When inflation looked bad at the end of 2007, for example, the government quickly implemented strict price controls. This time, it could impose taxes on short-term profits made in the real estate market and tweak as necessary to slow investment, says Marshall Meyer, a professor of management at the University of Pennsylvania’s Wharton School.

Guanyu said...

But the Party could go too far

Bubbles in China are about much more than finance. Economic upheaval is a source of potential mass unrest, threatening the Communist Party. “If asset bubbles were to burst, the government would be blamed for the pop,” says Freeman at CSIS. “Would the leadership crack down on unhappy, protesting citizens? Would it stifle economic and other freedoms that have been the basis of the country’s economic miracle for the past 30 years?”

In fact, to keep things flowing, it might open the spigots on exports and try to grow its way back, doubling down on its main engine of growth -- exactly what it did during the global meltdown.
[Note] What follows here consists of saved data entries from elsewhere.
## aqueous [SiF₃(OH)₃]²⁻ ion, octahedral, singlet
ωB97M-V/SMD//B3LYP-D4 with no outer waters results
lowest Wiberg bond order from Si to F: 0.45
highest Wiberg bond order from Si to F: 0.47
lowest Wiberg bond order from Si to hydroxide: 0.55
highest Wiberg bond order from Si to hydroxide: 0.57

{"formula": "adsorbate-free Al(100)", "case": "recoil ejection of Al from the surface, E_recoil = 4.473 eV, directed along the outward normal, on the topmost Al (8 Al–Al bonds to the slab), A_cell = 1.27 nm², T = 0 K, single run", "xc": "r2SCAN molecular dynamics", "magnetic moment within the Al's atomic spheres (at 83.69 fs) [μB]": 0.00, "magnetic moment within the Al's atomic spheres (at 105.64 fs) [μB]": 0.00}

First-principles data

With one-shot HSE06 on r2SCAN+rVV10 orbitals and geometries, we obtain for an isolated slab with 6 metal-atom layers built from bulk ferroelectric Pca21 HfO₂ in the (010) orientation (polar axis: c, adsorbed H₂O: 4 per face, cell area: 26 Å²) (remark: the same calculation in r2SCAN+rVV10 missed its lab check) a specific surface energy (mean of both faces, relative to the crystal and free H2O at 0 K) of -0.66 J m-2 and an energy of adsorption on the initially bare film, per H₂O (negative when energetically favoured) of -1.067 eV.
Calculations on an O atom (bonded to 2 In and 1 Ga at 1.85 to 2.18 Å) in amorphous InGaZnO4 of low density (4.75 g/cm³) (defect-free, quenched sample 3) with HSE06 on r2SCAN geometries (remark: such values missed their lab check; a learned potential made the glass) yield a ¹⁷O quadrupolar coupling constant C_Q of 5.95 MHz.
Calculations on the gas-phase ion-pair dissociation e⁻ + PbBr₃ → PbBr₂⁺ + Br⁻ + e⁻ with CCSD(T)//ωB97X-D3(BJ) (remark: not checked against measurements) yield a 0 K thermochemical limit for the reaction of 6.87 eV.
With ωB97M-V//ωB97X-D3(BJ), we obtain for the gas-phase dissociation TiCl2(NH2)⁻ → TiCl(NH2) + Cl⁻ (remark: not checked against measurements) a dissociation energy at 0 K of 2.51 eV.
With r2SCAN+rVV10//rev-vdW-DF2, we obtain for SiOH* → OH* + Si* on Mo(111) (remark: the same calculation in rev-vdW-DF2 missed its lab check) an activation energy (Ea) relative to the adsorbed reactant state of 0.31 eV.
Calculations on a single interstitial Na atom in a-Y₂O₃ (Fermi level in the centre of the gap) with HSE06 on r2SCAN geometries (remark: not checked against measurements; a learned potential made the glass) yield an energetically favored charge state of 1 e.
With r2SCAN+rVV10, we obtain for polar orthorhombic (Pca21) ZrO2 with Lu on 18.8% of the cation sites and compensating vacancies on 4.69% of the O sites (stress-free, one quasi-random Zr26Lu6O61 cell, single domain, axis 1 the long one and 3 along the polarization as counted from fluorite) (remark: not checked against measurements; the polar phase is strongly distorted) a piezoelectric tensor component e31 of 0.47 C/m2, a piezoelectric tensor component e32 of -0.75 C/m2, a piezoelectric tensor component e15 of 0.20 C/m2 and a piezoelectric tensor component e24 of 0.56 C/m2.
With DFT-LDA, we obtain for an antiparallel bilayer of PtSe2 on HfSe2 midway between AbC AcB and AbC BaC stacking (site order bottom to top, uppercase = anion, coherently strained layers) (remark: not checked against measurements) a total energy relative to the AbC AcB stacking of 28.29 meV per unit cell, a vdW gap d_vdW (atomic plane to atomic plane) of 3.009 Å and an electrostatic potential jump from the vacuum below to the vacuum above of -56.3 mV.
Calculations on an Ag interstitial defect (Agᵢ) in alpha-quartz silica [#154] (overall spin moment 1 μB when the defect charge is +2, 0 μB when it is +1) with r²SCAN (remark: one charge would lose its carrier to a band; from an extrapolated curve; such values missed their lab check) yield a Franck–Condon relaxation energy in charge state +2 after a vertical transition from charge state +1 of 0.79 eV and a Huang–Rhys factor on the q = +2 potential energy surface, starting from the q = +1 structure of 21.
With RPBE at r2SCAN's lattice, we obtain for a defect pair of an O interstitial defect and an O interstitial defect (Oᵢ–Oᵢ) in 4H-silicon carbide (4H polytype, charge 0, Cs symmetry, local vibrational mode: the highest of 4) an ω_harm of 1133 1/cm.
Calculations on the reaction Si-Si + HCl → Si-Cl + H-Si of one molecule with one Si-Si bond in amorphous SiC:H with a hydrogen content of 42 at.% (simulation cell Si₄₀C₄₄H₆₀) (at one 2.39 Å bond picked as typical, with the attacked Si bonded to 1 H, 2 C and 1 Si, and the leaving Si to 2 C and 2 Si at angles of 95°, 115° and 130° to the bond, at the transition state) with r2SCAN+rVV10 (remark: the glass is a bond-switching model; the highest of 2 saddles) yield an imaginary-mode wavenumber with the rest of the host held rigid of 948 1/cm, a d(Si_attacked–Si_leaving) of 2.58 Å, a distance from the molecule-derived Cl to the attacked Si site of 2.91 Å, a Cl(molecule)–H(transferred) distance of 1.80 Å and a leaving Si–transferred H separation of 1.98 Å.
With r²SCAN, we obtain for cleavage along the (0001) plane of Al₃Ni₂ [#164] (D513 structure, cut between atomic planes 1.44 Å apart, with Al outermost on both sides) a rigid decohesion energy at an opening of 0.15 Å of 0.106 J m-2, a rigid decohesion energy at an opening of 0.3 Å of 0.359 J m-2, a rigid decohesion energy at an opening of 0.45 Å of 0.690 J m-2, a rigid decohesion energy at an opening of 0.6 Å of 1.055 J m-2, a rigid decohesion energy at an opening of 0.8 Å of 1.545 J m-2 and a rigid decohesion energy at an opening of 1.05 Å of 2.105 J m-2.
Calculations on W-site-doped 2H-WSe₂ (P63/mmc) with an atomic ratio Ta/(W + Ta) of 2% (3.2×10²⁰ cm⁻³) (bulk layered structure, periodically repeated neutral impurities, r2SCAN+rVV10 lattice of the pure host, spin-orbit coupling not included) with TASK on r2SCAN+rVV10 geometries (remark: the same calculation in HSE06 missed its lab check) yield a computed shift in band-gap energy when the undoped host is given as many holes, balanced by a uniform negative background charge of 0.002 eV.
Calculations on the reaction O-H* + GeH4 → O-GeH3* + H2 on amorphous Al₂O₃ surface with an OH density of 7.2 nm⁻² (1.11 nm² slab cell, gas phase at 10 Pa) with transition-state theory on HSE06-D3(BJ)//r2SCAN+rVV10 (remark: r2SCAN+rVV10 missed its lab check on sticking probabilities; a higher saddle may lie on the way; a lower path may exist; includes a surface proton's move; one patch of a glass that a learned potential made; other bonds change too; the slab has a lower form) yield an activation energy of the reaction from the adsorbed state, from the local Arrhenius slope at 250 °C of 1.61 eV and a log10(k/s⁻¹) from the adsorbed state at 250 °C of -4.7.
Calculations on the gas-phase dissociative ionization e⁻ + BMe2(OAc) → BMe(OAc) + CH3⁺ + 2 e⁻ with B2GP-PLYP-D3(BJ)//ωB97X-D3(BJ) (remark: not checked against measurements) yield a 0 K thermochemical limit for the reaction of 13.20 eV.
With ωB97M-V/SMD//B3LYP-D4, we obtain for the wet-etch reaction in which aqueous HF₂⁻ breaks the Ge-Ge bond of germanium modeled as a Ge(GeH₃)F₂-GeH₃ cluster (3 added explicit waters, c(etchant) = 1 mol/L, along the associative path) (remark: this method missed its lab check; the vibrations don't confirm a saddle; B3LYP-D4 and ωB97M-V disagree, so the saddle may be misplaced; ωB97M-V's barriers for Ge and SiGe are far above those from measured etch rates) a gas-phase electronic term ΔE‡_gas of the Gibbs energy of activation at 25 °C of 20.1 kJ/mol, a contribution of implicit solvation to the free energy of activation at 25 °C of 53.4 kJ/mol, a ΔZPVE term in ΔG‡ (25 °C) of 1.1 kJ/mol, a thermal contribution to the activation enthalpy (excluding zero-point energy) at 25 °C of 1.8 kJ/mol and an entropic component of the activation free energy (−TΔS, 25 °C) of 51.4 kJ/mol.
Calculations on a defect pair of a Zn-site vacancy and Zn-site Mg (V_Zn–Mg_Zn) in wurtzite zinc oxide (charge -1, spin 1/2, about Cs symmetry, nucleus: Zn with 4 O at 1.96 to 1.99 Å, 4.81 Å from the atom with the most spin, mean of 2 alike) with DD-PBE0 on HSE06 geometries (remark: the sign means little, as η is near 1) yield a zinc-67 nuclear quadrupole coupling constant (NQCC) of -3.45 MHz.
Calculations on the reaction Ru(acac)2(CO)2* → Ru(CH3C(O)CHC(CH2)O)(acac)(CO)2* + H* on Ru(0001) precovered with 1.3 acac per nm² (1.59 nm² cell, acac: acetylacetonate) with harmonic transition-state theory on r2SCAN+rVV10//rev-vdW-DF2 (remark: the same calculation in rev-vdW-DF2 missed its lab check on clean surfaces' barriers; the barrier may be too high, as the path starts above the reactants' lowest state; may be too fast, as any rise to the separated fragments isn't counted) yield a log10(kf/s⁻¹) at 200 °C of 9.6, a log10(kf/s⁻¹) at 300 °C of 10.3 and a log10(kf/s⁻¹) at 400 °C of 10.8.
With ωB97M-V//ωB97X-D3(BJ), we obtain for the gas-phase ion-pair formation e⁻ + La(SiH3)Cl2 → La(SiH3)Cl⁺ + Cl⁻ + e⁻ (remark: not checked against measurements) a 0 K thermochemical limit for the reaction of 7.51 eV.
Calculations on gaseous AlMe2(CH2tBu) (name: dimethyl(neopentyl)aluminium) with ωB97M-V//ωB97X-D3(BJ) (remark: not checked against measurements; the ion is at best metastable) yield an AEA of -0.13 eV and a VDE of the anion of 0.65 eV.
Calculations on a defect pair of an O-site vacancy and N-site C (V_O–C_N) in sinoite (disilicon dinitride oxide) (charge 0, spin 1/2, about C1 symmetry, nucleus: Si with 3 N at 1.74 to 1.76 Å, 3.9 Å from the atom with the most spin) with PBEsol on HSE06 geometries yield an atomic spin population (Voronoi partitioning) of 0.025 electrons.
Calculations on oxygen vacancy in amorphous Ga₂O₃ (electron chemical potential at the CBM, ½O₂ as the reservoir) with HISS (remark: a learned potential made the glass; not checked against measurements) yield a standard deviation of the formation energy over sites, charge state +2 of 0.74 eV and a standard deviation of the formation energy over sites, charge state 0 of 0.38 eV.
Calculations on the dissociation of gas-phase NOI on electron capture into neutral O and a loose fragment complex of overall formula NI⁻ with PBE0-D3(BJ)//ωB97X-D3(BJ) (remark: not checked against measurements) yield a 0 K thermochemical limit for the reaction of 4.09 eV.
With rev-vdW-DF2, we obtain for Cu_5 cluster on the clean AlN(101̄0) surface (non-reacted adsorption configuration) (remark: the same calculation in r2SCAN+rVV10 missed its lab check) an energy of the heaped or upright form less the flat-lying form of 0.25 eV.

And that’s where the U.S. needs to worry. An even more export-focused China would mean ever less-expensive goods flowing into the biggest market in the world -- the U.S.

“Because prices are so heavily managed, China could easily flood the U.S. and the world with extremely cheap stuff,” says Morici. If nearly everything America buys is made in China now, just wait. The trade imbalance would spiral further out of control; and manufacturers in other nations fighting China for market share would be at a greater disadvantage.

“Remember, when we talk about bubbles, the stakes are the future of the Communist Party,” says Morici. “They’ll try to survive no matter what; and it could mean destroying other economies to do it.”